We want to understand how long it takes to insert items when collisions happen in a hash table using linear probing.

How does the time to find a free spot grow as the table fills up?

Analyze the time complexity of the following code snippet.

int linearProbingInsert(int hashTable[], int size, int key) {
    int index = key % size;
    int startIndex = index;
    while (hashTable[index] != -1) { // -1 means empty
        index = (index + 1) % size;
        if (index == startIndex) {
            return -1; // Table full
        }
    }
    hashTable[index] = key;
    return index;
}
    

This code tries to insert a key into a hash table using linear probing to handle collisions.

Identify the loops, recursion, array traversals that repeat.

• Primary operation: The while loop that checks each slot until an empty one is found.
• How many times: In the worst case, it can check every slot once if the table is almost full.

As the table fills, the number of checks grows because more slots are occupied.
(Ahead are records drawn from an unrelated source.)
{"formula": "U (polycrystal, 100 K)", "source": "measured", "linear thermal expansion coefficient [10⁻⁶/K]": 10}
{"formula": "TaN", "source": "measured", "linear thermal expansion coefficient [10⁻⁶/K]": 5}
{"formula": "Nd0.4Sr0.6Co0.8Fe0.2O3 (perovskite, 373 to 993 K)", "source": "measured", "linear thermal expansion coefficient [10⁻⁶/K]": 17.8}
{"formula": "MoAlSi (TaSi2 type, mean up to 800 C, along c)", "source": "measured", "linear thermal expansion coefficient [10⁻⁶/K]": 10.8}
{"formula": "SiO2 (amorphous, 1000 K)", "source": "measured", "linear thermal expansion coefficient [10⁻⁶/K]": 0.37}
{"formula": "CaMg(CO3)2 (dolomite, along a)", "source": "measured", "linear thermal expansion coefficient [10⁻⁶/K]": 6.2}
{"formula": "Fe0.9018Al0.0982 (5 wt% Al, well-annealed, provisional value, 900 K)", "source": "measured", "linear thermal expansion coefficient [10⁻⁶/K]": 14.5}
{"formula": "BeO (ceramic, 99.5% BeO, 298 to 473 K)", "source": "measured", "linear thermal expansion coefficient [10⁻⁶/K]": 5.7}
{"formula": "MgSiO3 (steatite, 298 to 1273 K)", "source": "measured", "linear thermal expansion coefficient [10⁻⁶/K]": 10.77}
{"formula": "Al2O3 (ceramic, 99.9% pure, translucent, 298 to 773 K)", "source": "measured", "linear thermal expansion coefficient [10⁻⁶/K]": 7.4}
{"formula": "Ni67Al25Co8 (293 to 1273 K)", "source": "measured", "linear thermal expansion coefficient [10⁻⁶/K]": 17.7}
{"formula": "MgF2 (ceramic, hot-pressed, 293 to 773 K)", "source": "measured", "linear thermal expansion coefficient [10⁻⁶/K]": 11.5}
{"formula": "Au (fcc, 293 K)", "source": "measured", "linear thermal expansion coefficient [10⁻⁶/K]": 14.2}
{"formula": "Ge (Fd-3m, diamond, mean value, 99.9% purity, 723 to 1113 K)", "source": "measured", "linear thermal expansion coefficient [10⁻⁶/K]": 7.5}
{"formula": "BN (cubic)", "source": "measured", "linear thermal expansion coefficient [10⁻⁶/K]": 1.8}
{"formula": "MgTiO3 (R-3, geikielite, 25 C value of fit over 23-1212 C, along a, 298 K)", "source": "measured", "linear thermal expansion coefficient [10⁻⁶/K]": 9.4}
{"formula": "Co0.683Fe0.311Mn0.005 (polycrystal, well-annealed, provisional evaluated values, 1100 K)", "source": "measured", "linear thermal expansion coefficient [10⁻⁶/K]": 15.9}
{"formula": "Gd (close packed hexagonal, 298 to 773 K)", "source": "measured", "linear thermal expansion coefficient [10⁻⁶/K]": 6.74}
{"formula": "Th (500 K)", "source": "measured", "linear thermal expansion coefficient [10⁻⁶/K]": 13.1}
{"formula": "Zn (P63/mmc, hcp, along c, 293 K)", "source": "measured", "linear thermal expansion coefficient [10⁻⁶/K]": 63.9}
{"formula": "BeO (293 to 1273 K)", "source": "measured", "linear thermal expansion coefficient [10⁻⁶/K]": 9.3}
{"formula": "Fe (573 K)", "source": "measured", "linear thermal expansion coefficient [10⁻⁶/K]": 14.6}
{"formula": "Si3N4 (ceramic, hexagonal, 298 to 1273 K)", "source": "measured", "linear thermal expansion coefficient [10⁻⁶/K]": 2.87}
{"formula": "Pb0.884Cd0.116Te (powder, smoothed fit to measured a(T), 200 K)", "source": "measured", "linear thermal expansion coefficient [10⁻⁶/K]": 20.5}
{"formula": "Cu (mean linear coefficient, 273 to 373 K)", "source": "measured", "linear thermal expansion coefficient [10⁻⁶/K]": 16}
{"formula": "Bi (288 K)", "source": "measured", "linear thermal expansion coefficient [10⁻⁶/K]": 12.9}
{"formula": "ZrO2 (monoclinic, along c, 300 to 537 K)", "source": "measured", "linear thermal expansion coefficient [10⁻⁶/K]": 14}
{"formula": "KAlSi2O6 (Ia-3, cubic (high leucite), approximate, high-temperature phase above 650 C)", "source": "measured", "linear thermal expansion coefficient [10⁻⁶/K]": 8}
{"formula": "BN (ceramic, hot-pressed, parallel orientation, 298 to 1273 K)", "source": "measured", "linear thermal expansion coefficient [10⁻⁶/K]": 0.77}
{"formula": "NiO (Fm-3m, NaCl type, mean coefficient on heating, labelled alpha-1000)", "source": "measured", "linear thermal expansion coefficient [10⁻⁶/K]": 13.5}
{"formula": "Ta (linear term at 0 C of quadratic fit to measured length, 273 K)", "source": "measured", "linear thermal expansion coefficient [10⁻⁶/K]": 6.46}
{"formula": "Al2O3 (ceramic, 99.5% pure, 298 to 573 K)", "source": "measured", "linear thermal expansion coefficient [10⁻⁶/K]": 6.6}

Reported measurements

BaMg(CO3)2 (R-3c, 295 K): Hydrostatic pressure at which the R-3c phase changes to the monoclinic C2/c phase at room temperature (weakly first-order transition); uncertainty 0.04 GPa by measurement -> value 2.32 GPa
Fe (Im-3m, polycrystal): Pressure at which bcc iron begins to transform to hcp on compression at room temperature; the transformation is complete at 16.2 GPa (absolute pressure uncertain by about 1 GPa) by measurement -> value 13.8 GPa
MnSi (P213, B20 cubic): critical pressure for the loss of spiral magnetic order (first-order transition) by measurement -> value 1.58 GPa
PbSe (Fm-3m, 298 K): Pressure at which rock-salt PbSe undergoes its first structural phase transition on compression at 298 K, seen as a sharp drop in infrared absorbance by measurement -> value 5.1 GPa
CdF2 (Fm-3m, 295 K): Pressure above which cubic fluorite-type CdF2 (Fm-3m) is observed to transform to the orthorhombic cotunnite-type phase (Pnma) on compression at room temperature by measurement -> value 7 GPa
Nb3Cl8 (P-3m1, trigonal P-3m1 to monoclinic C2/m): P-3m1 to C2/m, approximate by measurement -> value 8 GPa
Ti (P63/mmc, 300 K): Elastic constant C11 of Ti after the change from hcp to the omega phase (P6/mmm), near 300 K; the omega phase's own value, not a difference (hcp Ti: 162.4 GPa) by measurement -> value 178.9 GPa
LuVO4 (I41/amd, zircon): zircon to scheelite by measurement -> value 8 GPa
P (R-3m, A7 rhombohedral, 300 K): A7 to pseudo simple-cubic, on compression by measurement -> value 10.5 GPa
TeO3 (R-3c, powder): Pressure up to which the ambient VF3-type (R-3c) structure is seen to persist on room-temperature compression; this is the highest pressure reached, so a lower bound on any transition (no pressure medium) by measurement -> value 110 GPa
YS (Fm-3m, powder): Resistance of the cell volume to hydrostatic pressure, -V dP/dV at zero pressure (positive: the volume shrinks), from a Birch-Murnaghan fit with B0' fixed at 4.0 to X-ray volumes measured from 0 to 23 GPa; uncertainty 5 GPa by measurement -> value 93 GPa
BN (P-6m2): Longitudinal-wave elastic modulus C_L (isotropic polycrystal, B + 4G/3) of wurtzite BN made from hexagonal BN, at room temperature; the wurtzite phase's own value, not a difference by measurement -> value 930 GPa
Fe3Sn2 (R-3m, 300 K): Approximate pressure at which the local Fe moment of Fe3Sn2 drops (high-spin to low-spin) on compression at 300 K, together with a structural transition; below it the Fe K-beta emission spectra overlap by measurement -> value 20 GPa
PbSe (Fm-3m, powder, 150 K): Pressure at which rock-salt PbSe begins to transform to the orthorhombic high-pressure phase PbSe-II on compression at 150 K (first appearance of its Bragg peaks) by measurement -> value 4.18 GPa
Y (P63/mmc): Pressure at which hcp Y starts its sluggish transformation to the Sm-type (hR9) structure on compression, which is complete at 16 GPa (no pressure medium reported) by measurement -> value 13 GPa
Lu (P63/mmc, 295 K): Pressure (±5 GPa) at which compressed lutetium, hcp at ambient pressure, transforms from its high-pressure Sm-type structure to the double-hcp structure, at room temperature on increasing pressure by measurement -> value 45 GPa
SbO2 (C2/c, powder, 296 K): Bulk modulus of monoclinic beta-Sb2O4, -V dP/dV at zero pressure, from the volume's fall under quasi-hydrostatic (not uniaxial) pressure at room temperature; Birch-Murnaghan fit with K' fixed at 4 by measurement -> value 105 GPa
LiNbO3 (R3c, powder): Pressure at which R3c LiNbO3 transforms to a high-pressure phase on compression at room temperature (±3 GPa, non-hydrostatic above 13 GPa), turning from transparent to opaque; the new phase's space group was not determined, its pattern being only tentatively indexed as cubic by measurement -> value 30 GPa
Si (Fd-3m, diamond cubic, 300 K): third-order combination E1 = C111+2C112, earlier experiment (ref. 31) by measurement -> value -1854 GPa
TiC (Fm-3m, powder, 300 K): Resistance of the cubic TiC cell volume to quasi-hydrostatic pressure, K0 = -V dP/dV at zero pressure and 300 K (positive: the cell shrinks), from an equation-of-state fit for the cubic phase with K0' = 6.5; uncertainty 2 GPa by measurement -> value 235 GPa
CdIn2S4 (Fd-3m, cubic spinel, 300 K): onset of spinel to double-NaCl (LiTiO2-type) transition, from gap collapse on compression by measurement -> value 10 GPa
BaF2 (Fm-3m, powder): Pressure above which BaF2, compressed from the fluorite phase, turns into the hexagonal P63/mmc (Ni2In-type) phase; it forms from the intermediate cotunnite (Pnma) phase, which replaces fluorite at about 3 GPa by measurement -> value 12 GPa
CdGeAs2 (I-42d, polycrystal, 295 K): Approximate hydrostatic pressure above which undoped CdGeAs2 undergoes a semiconductor-to-metal transition on compression at room temperature (conductivity rises by almost 3 orders of magnitude; the authors attribute it to a probable structural change, not checked by diffraction) by measurement -> value 5 GPa
Te (P3121, trigonal Te-I to Te-II): first appearance of Te-II in diffraction by measurement -> value 3.8 GPa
Values from experiment

GaAs ((110) face, (1x1) GaAs substrate, 17 A epitaxial Ge, with Ge) was studied experimentally, and its size of the valence band offset equals 0.56 eV. Si (amorphous, film, unhydrogenated evaporated a-Si with a-Ge, with Ge) was studied experimentally, and its size of the valence band offset equals 0 eV. As measured, ZnO (polycrystal, thermally deposited CdS overlayer, with CdS) is found to have a size of the valence band offset of 1.2 eV. As measured, Ga2O3 (film, oxide grown by MBE, with GaAs, GaAs's edge is higher) is found to have a size of the valence band offset of 2.6 eV. CdS (film, electrodeposited SnS on chemical bath CdS, with SnS, SnS's edge is higher) was studied experimentally, and its size of the valence band offset equals 1.34 eV. Pr2O3 (film, with Si, Si's edge is higher) was studied experimentally, and its size of the valence band offset equals 1.1 eV. ZrO2 (with Si) was studied experimentally, and its size of the valence band offset equals 3 eV. GaAs (with AlAs) was studied experimentally, and its size of the valence band offset equals 0.63 eV. ZnSe (film, (001) face, MBE ZnSe on GaAs, Se-rich initial interface composition, with GaAs) was studied experimentally, and its size of the valence band offset equals 0.58 eV. As measured, CuInSe2 (amorphous Si on fractured CuInSe2, with Si) is found to have a size of the valence band offset of 0 eV. As measured, ZnSe (film, (001) face, MBE ZnSe on GaAs, Zn-rich initial interface composition, with GaAs) is found to have a size of the valence band offset of 1.2 eV. AlN (with GaN, along [0001]) was studied experimentally, and its size of the valence band offset equals 0.5 eV. In0.54Al0.46As (type II alignment, with InP) was studied experimentally, and its size of the valence band offset equals 0.27 eV. CuInSe2 (unoxidised interface, with CdS, CuInSe2's edge is higher) was studied experimentally, and its size of the valence band offset equals 0.9 eV. GaN (film, GaN/AlN order, SiC or Al2O3 substrate, with AlN, GaN's edge is higher) was studied experimentally, and its size of the valence band offset equals 0.6 eV. Ge ((100) face, Ge grown on c(8x2) GaAs at 425 C, with GaAs) was studied experimentally, and its size of the valence band offset equals 0.52 eV. As measured, In0.52Al0.48As (with In0.53Ga0.47As, 298 K) is found to have a size of the valence band offset of 0.194 eV. Ge (with GaAs, Ge's edge is higher) was studied experimentally, and its size of the valence band offset equals 0.52 eV. GaAs ((100) face, GaAs c(8x2) starting surface, with Ge) was studied experimentally, and its size of the valence band offset equals 0.46 eV. As measured, GaAs (with AlAs) is found to have a size of the valence band offset of 0.45 eV. As measured, Si3N4 (amorphous, film, both layers hydrogenated amorphous, approximate, with Si) is found to have a size of the valence band offset of 1.7 eV. As measured, ZnSe ((110) face, average, annealed crystalline ZnSe on GaAs(110), with GaAs, GaAs's edge is higher) is found to have a size of the valence band offset of 1.03 eV. As measured, CdTe ((100) face, ZnSe on CdTe(100), with ZnSe) is found to have a size of the valence band offset of 0.2 eV. Al2O3 (film, plasma-enhanced ALD Al2O3, with GaN) was studied experimentally, and its size of the valence band offset equals 1.8 eV. As measured, CdTe (Sn is alpha-Sn, with Sn) is found to have a size of the valence band offset of 1.1 eV. GaAs ((100) face, As-rich GaAs substrate, 14 A epitaxial Ge, with Ge) was studied experimentally, and its size of the valence band offset equals 0.6 eV. GaN (film, wurtzite, GaN grown on AlN, c-plane sapphire substrate, with AlN, GaN's edge is higher) was studied experimentally, and its size of the valence band offset equals 0.6 eV. ZnSe (Ge deposited on cleaved ZnSe, with Ge, Ge's edge is higher) was studied experimentally, and its size of the valence band offset equals 1.44 eV. As measured, ZnSe (with GaAs) is found to have a size of the valence band offset of 1.03 eV. SrTiO3 (film, epitaxial SrTiO3 on n-type Si(001), with Si, Si's edge is higher) was studied experimentally, and its size of the valence band offset equals 2 eV. Al2O3 (film, 150 C ALD Al2O3 on NO2-adsorbed hydrogen-terminated diamond, with C) was studied experimentally, and its size of the valence band offset equals 3.9 eV. CdSe (amorphous Ge on cleaved CdSe, staggered gaps, with Ge) was studied experimentally, and its size of the valence band offset equals 1.3 eV.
Another example is SnP2S6, with a band gap of 2.3 eV.

ErMo6S8 is a metal ($E_g$ = 0 eV).

The band gap of SnS1.2Se0.8 is about 1.71 eV.

Na2Ga2SiS6 is a wide-gap material with a band gap of approximately 3.93 eV.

Laboratory data

As measured, Zn (at 505 nm, in the basal plane) is found to have an extinction coefficient of 3.7627.
As measured, Si (at 632.8 nm) is found to have an extinction coefficient of 0.015464.
As measured, InSb (at 632.6 nm) is found to have an extinction coefficient of 1.799.
Fe (at 580 nm, 298 K) was studied experimentally, and its extinction coefficient equals 3.85.
NaCl (film, at 58000 nm) was studied experimentally, and its extinction coefficient equals 6.04.
As measured, CoSi2 (Fm-3m, film, at 517 nm, fluorite, epitaxial MBE film) is found to have an extinction coefficient of 1.586.
Mg2Ge (at 550 nm, approximate value) was studied experimentally, and its extinction coefficient equals 3.
Ni (at 690 nm, 298 K) was studied experimentally, and its extinction coefficient equals 4.
Sn (at 589.3 nm) was studied experimentally, and its extinction coefficient equals 5.3.
CeO2 (at 400 nm) was studied experimentally, and its extinction coefficient equals 0.0004.
Ta2O5 (film, at 600 nm) was studied experimentally, and its extinction coefficient equals 0.001.
Cr (at 435.8 nm, polished bulk metal) was studied experimentally, and its extinction coefficient equals 4.15.
As measured, Al (at 124 nm) is found to have an extinction coefficient of 1.178.
Ge2Sb2.5Te5 (film, at 650 nm, crystallised state) was studied experimentally, and its extinction coefficient equals 4.23.
As measured, Ag (at 1000 nm) is found to have an extinction coefficient of 7.1.
SiO2 (amorphous, at 101 nm) was studied experimentally, and its extinction coefficient equals 0.824.
As measured, Zn (at 589.3 nm, bulk metal) is found to have an extinction coefficient of 4.66.
As measured, SiO2 (amorphous, at 97.2 nm, 298 K) is found to have an extinction coefficient of 0.766.
Ni (at 1240 nm) was studied experimentally, and its extinction coefficient equals 5.74.
As measured, Ta2O5 (film, at 300 nm) is found to have an extinction coefficient of 0.008.
As measured, Zn (at 385 nm, along c) is found to have an extinction coefficient of 2.5088.
Ge (at 488 nm, 298 K) was studied experimentally, and its extinction coefficient equals 2.4.
InP (at 200 nm, 300 K) was studied experimentally, and its extinction coefficient equals 1.982.
Ba (at 633 nm) was studied experimentally, and its extinction coefficient equals 2.48.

Measured properties

As measured, MnB2 is found to have a work function of 4.14 eV.

As measured, TiN is found to have a work function of 4.5 eV.

As measured, Cu ((110) face, fcc) is found to have a work function of 4.48 eV.

Nb was studied experimentally, and its work function equals 4.01 eV.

Measurements on Ni50.0Mn28.9Ga21.1 yield a Curie temperature of 100 °C.
By experiment, one obtains for Ni0.5Zn0.5Fe2O4 (ferrimagnetic, Zn content approximate) a Curie temperature of 308 °C.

Measured properties

composition, source, Young's modulus [GPa]
"W (polycrystal, fibre)", experimental, 413
Al (99.5% pure), experimental, 69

composition, source, second-harmonic coefficient [pm/V]
"BaTiO3 (at 1064 nm, tetragonal 4mm, d31)", lab-measured, 15.7
"LiB3O5 (at 1064 nm, d131)", lab-measured, 0.85
"LiNbO3 (at 1064 nm, trigonal, d22, congruent)", lab-measured, 2.46
"KNbO3 (orthorhombic (mm2), d32, fundamental 1064 nm where available)", lab-measured, -12.4
"KH2PO4 (d36, approximate)", lab-measured, 0.39
"KNbO3 (orthorhombic (mm2), d24, fundamental 1064 nm where available)", lab-measured, -13
"GaSe (at 10600 nm, d22, absolute value, relative to CdSe d31)", lab-measured, 54
"KNbO3 (at 1064 nm, d32, sign uncertain)", lab-measured, 11.9
HgS (d11), lab-measured, 77
Gd2(MoO4)3 (d31), lab-measured, -2.3
"BaTiO3 (at 1064 nm, d33)", lab-measured, 6.8
"LiNbO3 (trigonal, d31)", lab-measured, -4.3
GaSe, lab-measured, 54
"Ba2NaNb5O15 (mm2, d24, fundamental 1064 nm where available)", lab-measured, -12.5
"AgGaSe2 (at 9271.4 nm, d36, absolute value)", lab-measured, 41.4
"KH2PO4 (at 1064 nm, d36)", lab-measured, 0.39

Laboratory data

SrMg2 (P63/mmc) | lab-measured | formation enthalpy -21.4 kJ/mol
LaN (Fm-3m, powder, 298 K) | lab-measured | formation enthalpy -316.9 kJ/mol
BaO (Fm-3m) | lab-measured | formation enthalpy -548 kJ/mol
Li3N (P6/mmm, powder) | lab-measured | formation enthalpy -166.1 kJ/mol
C3H7NO2 (P-1) | lab-measured | formation enthalpy -517.1 kJ/mol
ZnF2 (P42/mnm, 298 K) | lab-measured | formation enthalpy -764 kJ/mol
NaSb (P21/c, at 298 K) | lab-measured | formation enthalpy -66.2 kJ/mol
RhGa3 (P42/mnm, powder) | lab-measured | formation enthalpy -179.6 kJ/mol
Cu0.92Co2.07S4 (Fd-3m, 298.15 K) | lab-measured | formation enthalpy -344.4 kJ/mol
NaBH4 (Fm-3m, 298.15 K) | lab-measured | formation enthalpy -189 kJ/mol
KBr (Fm-3m) | lab-measured | formation enthalpy -393.9 kJ/mol
GdNi5 (P6/mmm, powder) | lab-measured | formation enthalpy -165 kJ/mol
Co2MnSn (Fm-3m, give or take 0.029, at 298 K, by direct synthesis calorimetry) | lab-measured | formation enthalpy -62.5 kJ/mol
Bi2Se3 (R-3m, at 298 K, by electromotive force measurements) | lab-measured | formation enthalpy -139 kJ/mol
TaB2 (P6/mmm, at 298 K, by fluorine bomb calorimetry) | lab-measured | formation enthalpy -189 kJ/mol
TiSb (P63/mmc, give or take 0.025, at 298 K, by direct synthesis calorimetry) | lab-measured | formation enthalpy -127 kJ/mol
Cu2O (Pn-3m, 298 K) | lab-measured | formation enthalpy -170 kJ/mol
Sb2Se3 (Pnma, at 298.15 K, by direct synthesis calorimetry) | lab-measured | formation enthalpy -128 kJ/mol
YAl2 (Fd-3m) | lab-measured | formation enthalpy -160.4 kJ/mol
AlN (P63mc) | lab-measured | formation enthalpy -302 kJ/mol
CuAu (P4/mmm, at 320 K, by liquid tin solution calorimetry) | lab-measured | formation enthalpy -18 kJ/mol
Na2Ti3O7 (P21/m, 298 K) | lab-measured | formation enthalpy -3482 kJ/mol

Measured properties

In the laboratory, UO2.06 (approximate value, approximate composition, for O) shows an activation energy of diffusion of 30 kcal/mol.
[lab-measured] Rb2S (for Rb-S): bond length = 3.32 Å
[lab-measured] Ti0.975Zr0.025O2 (P42/mnm, ceramic, rutile, average over the octahedron's bonds, for Ti-O): bond length = 1.9633 Å
[lab-measured] Y0.8Pr0.2Ba2Cu3O7 (orthorhombic, Cu(2)-O(3) bond, for Cu-O): bond length = 1.9661 Å
[lab-measured] Ca3Sc2Si3O12 (Ia-3d, garnet, shorter of two Ca-O distances, for Ca-O): bond length = 2.39 Å
[lab-measured] RbMnCl3 (P63/mmc, hexagonal, hexagonal BaTiO3 type, average, for Mn-Cl): bond length = 2.51 Å
[lab-measured] Fe2O3 (for Fe-O): bond length = 2.03 Å
[lab-measured] UO2(NO3)2(H2O)6 (water 2, H1, for O-H): bond length = 0.98 Å
[lab-measured] Lu3Al5O12 (Ia-3d, garnet, shorter of the two dodecahedral-site bond lengths, for Lu-O): bond length = 2.276 Å
[lab-measured] NaMoO2 (R-3m, α-NaFeO2 type, for Mo-Mo): bond length = 2.92 Å
[lab-measured] Co (amorphous, film, for Co-Co): bond length = 2.48 Å
[lab-measured] LuFeO3 (Pnma, powder, orthorhombic perovskite, Pbnm setting, shortest Fe-O, to O(2), for Fe-O): bond length = 2 Å
[lab-measured] PuOI (P4/nmm, PbFCl type, for Pu-I): bond length = 3.44 Å
[lab-measured] GaP (for Ga-P, 300 K): bond length = 2.36 Å
[lab-measured] Er2Ge2O7 (P41212, shortest listed, Ge-O(2), for Ge-O): bond length = 1.733 Å
[lab-measured] Fe2O3 (R-3c, corundum, nearest cation-cation pair along [001], for Fe-Fe, along c): bond length = 2.89 Å
[lab-measured] Sb2O3 (cubic (senarmontite), for Sb-O): bond length = 1.98 Å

Nd₄Se₃O₄ exhibits an energy gap of 1.87 eV.

With an energy gap of 4.77 eV, K₂Cd(SeO₃)₂ is a wide-gap material.

For Y₄Ti(SeO)₄, the energy gap is around 0.32 eV.

AgGaSiSe₄ possesses an energy gap of approximately 2.63 eV.

SnS0.3Se0.7 has a 0.91 eV energy gap.

The energy gap in Ga0.995B0.005Se amounts to around 1.96 eV.

BaGa₂SnSe₆ is a semiconductor whose energy gap is around 1.95 eV.

E_g(Eu₃Ag₂Ge₂Se₈) = 2.0 eV.

The valence and conduction bands of Cu₃YSe₃ are separated by about 0.88 eV.

AgGaSe₂ possesses an energy gap of approximately 1.8 eV.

Measurements on Mg2Si yield a zone-centre TO phonon of 278 cm⁻¹.
Measurements on LiCl (film, 298 K) yield a zone-centre TO phonon of 203 cm⁻¹.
CsBaAsS₄ is a semiconductor whose band gap is around 2.91 eV. Cesium palladium(IV) bromide (Cs₂PdBr₆) possesses a band gap of around 1.6 eV. Cs₂Hg₆S₇ is known to have a band gap of about 1.63 eV. The conduction band of Cs₄Cd(BiCl₆)₂ lies around 3.2 eV above its valence band. Consider Cs₂ZnGe₃Te₈, which has a band gap of 1.07 eV. Cs₄GeP₄S₁₂ is a wide-gap material. Its band gap is around 3.1 eV.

Values from experiment

Rb2Sb4S7 (P21/c) | experimental | unit cell 28.4 Å³ per atom
CrBiO3 (C2/c, 7 K) | experimental | unit cell 11.8 Å³ per atom
Bi2TeI (C2/m, powder, monoclinic layered) | experimental | unit cell a = 7.58 Å, b = 4.38 Å, c = 17.74 Å
GaBPbO4 (Pnma, 299 K) | experimental | unit cell a = 6.99 Å, b = 5.89 Å, c = 8.25 Å, 12.1 Å³ per atom
Si0.29Ge0.71 (Ia-3) | experimental | unit cell a = 6.84 Å
AgVO3 (C2/c) | experimental | unit cell a = 10.44 Å, b = 9.9 Å, c = 5.53 Å
BaCuAs (P63/mmc) | experimental | unit cell c = 9.07 Å
Ti0.98Nb0.02O2 (P42/mnm) | experimental | unit cell a = 4.6 Å, c = 2.96 Å
LiAl0.43Fe0.57Si2O6 (C2/c, 295 K) | experimental | unit cell a = 9.56 Å, b = 8.51 Å, c = 5.26 Å
RbLiCrO4 (P31c, 293 K) | experimental | unit cell a = 5.4 Å, c = 9.18 Å
EuCuMo2O8 (Pbca) | experimental | unit cell a = 9.78 Å, b = 14.67 Å, c = 10.29 Å, 15.4 Å³ per atom
Li3V2BP4H2O17 (P21/c, 295 K) | experimental | unit cell 10.3 Å³ per atom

What is the band gap of TmMo₆S₈? It has none, as it is a metal. What is the band gap of SnS1.25Se0.75? It is about 1.71 eV.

Reported measurements

Experiment gives NiFe0.86Ga0.38Al0.76O4 (Fd-3m, spinel) a density of 5.2 g/cm³.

FeOOH (goethite, for Fe, 77 K) was studied experimentally, and its hyperfine field equals 50 T. As measured, Dy1.13Fe4B4 (for Dy, 4.2 K) is found to have a hyperfine field of 556 T.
For NiTi, the band gap is zero.

What is the band gap of Ne? It is about 21.58 eV.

Band-gap energy
- Sr2TaInO6: 3.84 eV
- CrTaO4: 2.82 eV
- Dy4O4Se3: 1.32 eV
- Sr5Nb4O15: 4.04 eV
- H2O: 7.4 eV
- Os: 0 eV
- CsOs2O6: 0 eV
- OsS2: 2.0 eV
- B2LuOs: 0 eV
- NpOs2: 0 eV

Input Size (n)	Approx. Operations
10 (mostly empty)	1-2 checks
100 (half full)	5-10 checks
1000 (almost full)	up to 1000 checks

Pattern observation: The more full the table, the longer it takes to find an empty slot, growing roughly linearly with table size.

Time Complexity: O(n)

This means in the worst case, the time to insert grows directly with the number of slots in the table.

[X] Wrong: "Insertion always takes constant time because we just compute the hash once."

[OK] Correct: When collisions happen, we may need to check many slots, so insertion time can grow with table fullness.

Understanding how collision handling affects insertion time helps you explain trade-offs in hash table design clearly and confidently.

"What if we changed linear probing to quadratic probing? How would the time complexity change?"